Before it was a National Historic Site, the Hampton Mansion and Estate were privately owned by the Ridgely family. In 1929, John Ridgely Jr. established the Hampton Company and began developing a portion of the estate property. The Hampton Company recorded Plat No. 1 in 1930 and recorded restrictive covenants and easements (covenants) in 1931. Paragraph C of the covenants provides that “no building of any kind whatsoever shall be erected or maintained thereon except private dwelling houses each dwelling being designed for occupation by a single family and . . . no more than one dwelling may be erected on a lot,” with the term “lot” being defined as a tract shown on the 1930 plat.

In 2002, Scott and Anna Shader purchased two parcels identified as 606 East Seminary Avenue: Lot 59, a 2.246 acre parcel containing a house; and the eastern portion of Lot 75, a 1.457 acre vacant parcel contiguous to Lot 59. In the 1940s, the Hampton Company had divided Lot 75 by conveying the 1.457-acre parcel to Raymond and Louise Moore, who owned Lot 59. The deed conveying the parcel to the Moores provided that “at no time shall any dwelling be erected on the lot hereby conveyed.” A home exists on the remaining portion of Lot 75.

In 2004, the Shaders reconfigured the lots to create two separate properties, 606 East Seminary Avenue and 606A East Seminary Avenue. In 2009, they listed their home for sale and simultaneously listed the 606A property for sale as a buildable lot.

Hampton Improvement Association, Inc. (association) was formed in the 1950s as the successor to the now-defunct Hampton Company by John Ridgely Jr. The association sent the Shaders and their listing agent a letter reminding them of the prohibition against construction of more than one house per lot.

In 2012, the Shaders sued the association, seeking a determination that the covenants did not prohibit building a home on the 606A parcel. They subsequently filed a motion for summary judgment (judgment without a trial based on undisputed facts). The trial court denied the motion, and the Shaders appealed. The Maryland Court of Special Appeals affirmed the trial court’s ruling, and the Shaders further appealed to the Maryland Court of Appeals.

The Shaders asserted that the one-house-per-lot restriction had been waived by abandonment because various buildings throughout the neighborhood violated the restriction. As proof, they submitted photos showing outbuildings, detached garages, guest houses, pool houses, sheds and gazebos. The Shaders urged that the Paragraph C restriction was intended to preclude construction of any building whatsoever other than a single-family home or garage on each lot.
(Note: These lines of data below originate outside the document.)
Computed values

crystal, space group, functional, remark, configurational energy (Pn-3m ordering taken as zero) [meV atom⁻¹]
Au2Ga3Zn, P4_2/mcm, GGA-PBEsol, doubtful, 4.676
Au2PbSn3, P4_2/mcm, r²SCAN, -, -9.738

Simulation summary

At the evGW0@r2SCAN level, an aluminum atom occupying a vanadium lattice site in α-V$_2$O$_5$ in Pmmn, orthorhombic (1/8 substitution) shows a calculated max. energy gap near E$_F$ of 2.711 eV and a calculated E$_{LUMO}$ − E$_{HOMO}$ of 2.711 eV. Experimentally, undoped V2O5 (orthorhombic layered (Pmmn)) has an optical gap of 2.3 eV (single crystal, 300 K, transmission EELS).

According to GGA-PBEsol, MoWRu$_4$Ni$_4$ in Amm2, orthorhombic has a v$_L$ (polycrystal) of 6.036 km s⁻¹, a polycrystalline transverse sound velocity of 3.115 km s⁻¹ and a Debye temperature from elastic constants of 445.8 K.

At the r²SCAN level, a (110)-oriented surface of Y$_5$RuIr$_4$ in P4/mmm, tetragonal (9.6 Å slab) shows a mean nearest-neighbour (NN) spacing of 2.859 Å, a geometric slab thickness excluding atomic radii of 7.422 Å and a min. internuclear distance of 2.803 Å.

According to GGA-PBEsol, the (10-11) surface of TaMo6 in R-3m (7.6 Å film) has a work function of 4.1 eV.

According to r²SCAN, the (100) surface of CoAlGe in P4/nmm (5.8 Å film) has a work function of 4.8 eV.

According to r²SCAN, the (110) surface of NaBaHgBi in F-43m (8.5 Å film) has an electron affinity of 3.0 eV.

According to HSE06, a neutral ruthenium-site vacancy in Li$_2$MgRuO$_4$ in P2/m, monoclinic (32-site supercell) has a calculated max. energy gap near E$_F$ of 0.852 eV, a calculated E$_{LUMO}$ − E$_{HOMO}$ of 0.148 eV, a net spin magnetisation per cell of 8 μ_B and a highest spin magnetic moment among all atomic sites of 1.885 μ_B.

According to LDA, a zirconium atom occupying a barium lattice site in cubic BaSi$_2$ (1/8 substitution) has a net spin magnetisation per cell of 0.002 μ_B and a highest spin magnetic moment among all atomic sites of 0.001 μ_B.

We ran DD-RSH-CAM on InGa2AlAs4 (Pmm2) (on the lattice of InGa2AlP4) and found that its calculated band gap is 1.88 eV. We ran DFT-LDA on cubic TiPtSi (F-43m, No. 216) (at 6 GPa) and found that its calculated band gap is 0.90 eV. When VNbWC3 (I4mm) is calculated with r2SCAN+rVV10, the calculated band gap is 0.00 eV. We ran DD-r2SCANH on triclinic ordered AuTlI1.5Br2.5 (P1, No. 1) (+3% biaxial strain in the (001) plane, other dimensions held) and found that its calculated band gap is 1.64 eV.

The Court of Appeals held that “[w]aiver by abandonment occurs when an individual benefiting from a restrictive covenant relinquishes his or her right to enforce the covenant, because he or she has previously allowed a violation of the covenant by other individuals burdened by the covenant.” Abandonment may also be implied when there is clear evidence showing a definite, specific intent to abandon the covenant.

The Court of Appeals agreed with the lower court that the association had waived the Paragraph C clause restricting the construction of buildings other than dwellings when it allowed pool houses, gazebos, sheds and the like to be constructed. However, the Court of Appeals held that the restriction against buildings other than dwellings and the restriction against more than one dwelling were separate and independent clauses that may be severed from one another. The court further found that severing the two clauses would not frustrate the covenants’ purpose, which the trial court found was to ensure the residential character of the neighborhood.

Accordingly, the Court of Appeals held that the trial court did not err in determining that the association did not waive the restriction against more than one dwelling. The Court of Special Appeals’ judgment was affirmed.